My Secret Inspiration

My starting point for this film came from a desire to explore masculine fragility and sensitivity. My films are often about strong women. This time, I wanted to show men suffering and expressing deep emotions. As a matter of fact, my working title for the project was The Crying Man.

In 2018, I discovered La Parole Libérée (Lift the Burden of Silence), a website created by men who had been abused as children by a Catholic priest in Lyon. I was particularly touched by Alexandre, a fervent Catholic who was finally able to tell his story at the age of forty. The website was full of powerful personal accounts, interviews, articles and email exchanges with local Catholic authorities. I’d found my subject. I would tell the story of three men, and how each of them decides to lift the burden of silence: one within the Church, one through the media, and one in the justice system.

The film begins with a David and Goliath battle, as Alexandre takes on the Catholic institution. Then he hands the fight over to François, who creates a collective, an association to support the victims. Through the association, a new victim comes forward: Emmanuel. These three men are fighting the same fight, each in their own way, with their own weapons, and while grappling with their own family and social repercussions.
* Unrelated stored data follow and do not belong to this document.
# A fitted model's guesses for real and hypothetical materials (not simulated directly)

Ga30In5BBi18 (P-31m), (10-10) surface by ML-r²SCAN → work function 4.10 eV
orthorhombic AlV$_{4}$C$_{2}$(041) (Cmcm, orthorhombic) by ML-GGA-PBEsol → work function 4.05 eV
orthorhombic FeY$_{3}$Si$_{2}$(101) (Pnma, orthorhombic) by ML-r²SCAN → work function 2.88 eV
tetragonal CaBaB$_{4}$C$_{4}$(210) (P4/mbm, tetragonal) by ML-r²SCAN → work function 2.93 eV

A fitted model's guesses for known or invented materials.

Na2LiAlP2 (sodium lithium aluminum phosphide) in Ibam, no. 72 was studied in ML-HSE06, where its high-frequency dielectric constant ε_∞ equals 5.9.

Within ML-HSE06, on the structure from r2SCAN+U, GaFeGeMo3O14 in P-1, no. 2 is found to have a high-frequency dielectric constant ε_∞ of 3.6.

Within ML-r2SCAN, NiTiO3 in P-31c is found to have a r2SCAN-calculated ε_inf of 6.0.

Ca2Ti3O8 (calcium titanium oxide) in C2/m, no. 12 was studied in ML-r2SCAN+U and HSE06, where its high-frequency dielectric constant ε_∞ equals 4.2.

Sb2N5F11 in C2/c, no. 15 was studied in ML-r2SCAN and r2SCAN+rVV10, where its high-frequency dielectric constant ε_∞ equals 2.0.

Ba3Ga3SbSi2O14 in P-42m, no. 111 was studied in ML-HSE06, where its high-frequency dielectric constant ε_∞ equals 3.0.

Within ML-r2SCAN+U and HSE06, Sr2NbMoO6 (strontium niobium molybdenum oxide) in C2/m, no. 12 is found to have a high-frequency dielectric constant ε_∞ of 5.6.

Within ML-r2SCAN, Rb4SbP3S8 in P-1 is found to have a high-frequency dielectric constant ε_∞ of 4.2.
{"compound": "Hf6Ti4AlSi8B2", "space_group": "Cmmm", "method": "ML-r²SCAN, from the Fermi surface", "directionally averaged Drude plasma energy [eV]": 2.58}
{"compound": "Al₂Hf₅N₃", "space_group": "R-3m", "system": "(01-15) facet", "method": "ML-r2SCAN", "surface energy per unit area [J/m2]": 1.94}
{"compound": "Gd₂Ti₂SiO₉", "space_group": "C2/m", "system": "magnesium replacing gadolinium (Mg(Gd))", "method": "ML-HSE06", "remark": "further charges may be stable", "charge-state transition level (+/0) referenced to the VBM [eV]": 0.57}
{"compound": "Hf₈Zr₈Cu₇AgSe₃₂", "space_group": "Imma", "method": "ML-r2SCAN", "ΔEf [eV atom⁻¹]": -1.27}
{"compound": "Pnma TiB(001)/Ia-3 Dy₂O₃(110) contact", "method": "ML-r²SCAN+rVV10 with HSE06 band edges", "remark": "this method failed a lab check; 4f levels left out", "ΦBn [eV]": 1.10}
{"compound": "HfZrCSe", "space_group": "P-6m2", "system": "(10-12) facet", "method": "ML-RPBE", "DFT (RPBE) adsorption energy for O* [eV]": -2.43}
{"compound": "Lu₂ZrSnO₇", "space_group": "P-1", "method": "ML-r2SCAN", "bulk modulus K [GPa]": 182}
{"compound": "a-Ta₂₄.₁La₈O₅₉N₈.₈", "method": "ML-HSE06", "remark": "a learned potential made the glass", "estimated band gap including tail states [eV]": 4.00}
{"compound": "monolayer ZrSe3 on Ir(111)", "method": "ML-r²SCAN+rVV10", "unrelaxed work of adhesion [J/m2]": 1.94}
{"compound": "Fe₄Li", "space_group": "I4/m", "system": "(001) facet", "method": "ML-r2SCAN", "WF [eV]": 3.27}
{"compound": "Al₀.₅Ga₀.₅As₀.₃₁₂₅P₀.₆₈₇₅/Ge₀.₅₉₃₇₅Si₀.₄₀₆₂₅ interface grown on GaAs(001)", "method": "ML-HSE06 with spin–orbit coupling", "remark": "this method failed a lab check", "valence-band edge of Al₀.₅Ga₀.₅As₀.₃₁₂₅P₀.₆₈₇₅ above that of Si₀.₄₀₆₂₅Ge₀.₅₉₃₇₅ [eV]": -0.77}
{"compound": "LaLu₀.₅Ga₀.₅O₃/SrSnO₃ interface grown on SrZr₀.₅Hf₀.₅O₃(001)", "method": "an ML model of a dielectric-dependent hybrid with spin–orbit coupling", "remark": "this method failed a lab check", "conduction-band edge of SrSnO₃ above that of LaGa₀.₅Lu₀.₅O₃ [eV]": -3.25}
{"compound": "Pd₁₅PtGa₄", "space_group": "P4/mmm", "system": "(001) facet", "method": "ML-r2SCAN", "surface energy per unit area [J/m2]": 1.55}
{"compound": "Pm-3m SrTiO3(110) on I4/mmm Ba2SnO4(001)", "method": "ML-r²SCAN+rVV10 with HSE06 band edges", "valence-band edge of SrTiO₃ above that of Ba₂SnO₄ [eV]": -1.18}
{"compound": "K₂Mg₅SnO₈", "space_group": "R-3m", "method": "ML-r2SCAN", "remark": "without LO-TO splitting", "maximum zone-center phonon frequency (no LO-TO splitting) [cm-1]": 643}
{"compound": "SrMoC₂", "space_group": "P6₃/mmc", "method": "ML-r2SCAN", "ΔEf [eV atom⁻¹]": 0.07}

The film is centered around words, but it was also necessary to conjure images to evoke the violence these men experienced as children. For each of them, I created a flashback that shows almost nothing—a short walk, a door opening, a tent closing—but suggests everything in the space of an instant, through places, the use of light....

As I worked on these scenes, after interviewing many victims about the times they were abused, suddenly I remembered a scene from my own childhood that I had totally forgotten, or perhaps blocked out.

One day, at catechism, when I was eight years old, we were playing a game of hide-and-seek. A priest I liked very much told me he knew a great hiding place and took me there. I followed him innocently to a dark doorway, where he held me tight. It was strange. I felt his adult body against my small frame. His breathing was so loud. I remember thinking, “He's breathing too loud, they’ll find us!” Now I understand he was fighting against repressed lust. A few long minutes passed. I can still see myself pushing him away and running to join my friends. The game of hide-and-seek was over.

This long-lost memory triggered a feeling of vertigo. Suddenly I had a deeper understanding of the victims. And I realized that I myself had come very close to a horrifying and tragic thing that could have greatly damaged me. If that priest had crossed the line, it would have altered the course of my life.

That's when I truly understood why I wanted to make this film. Why I needed to make it.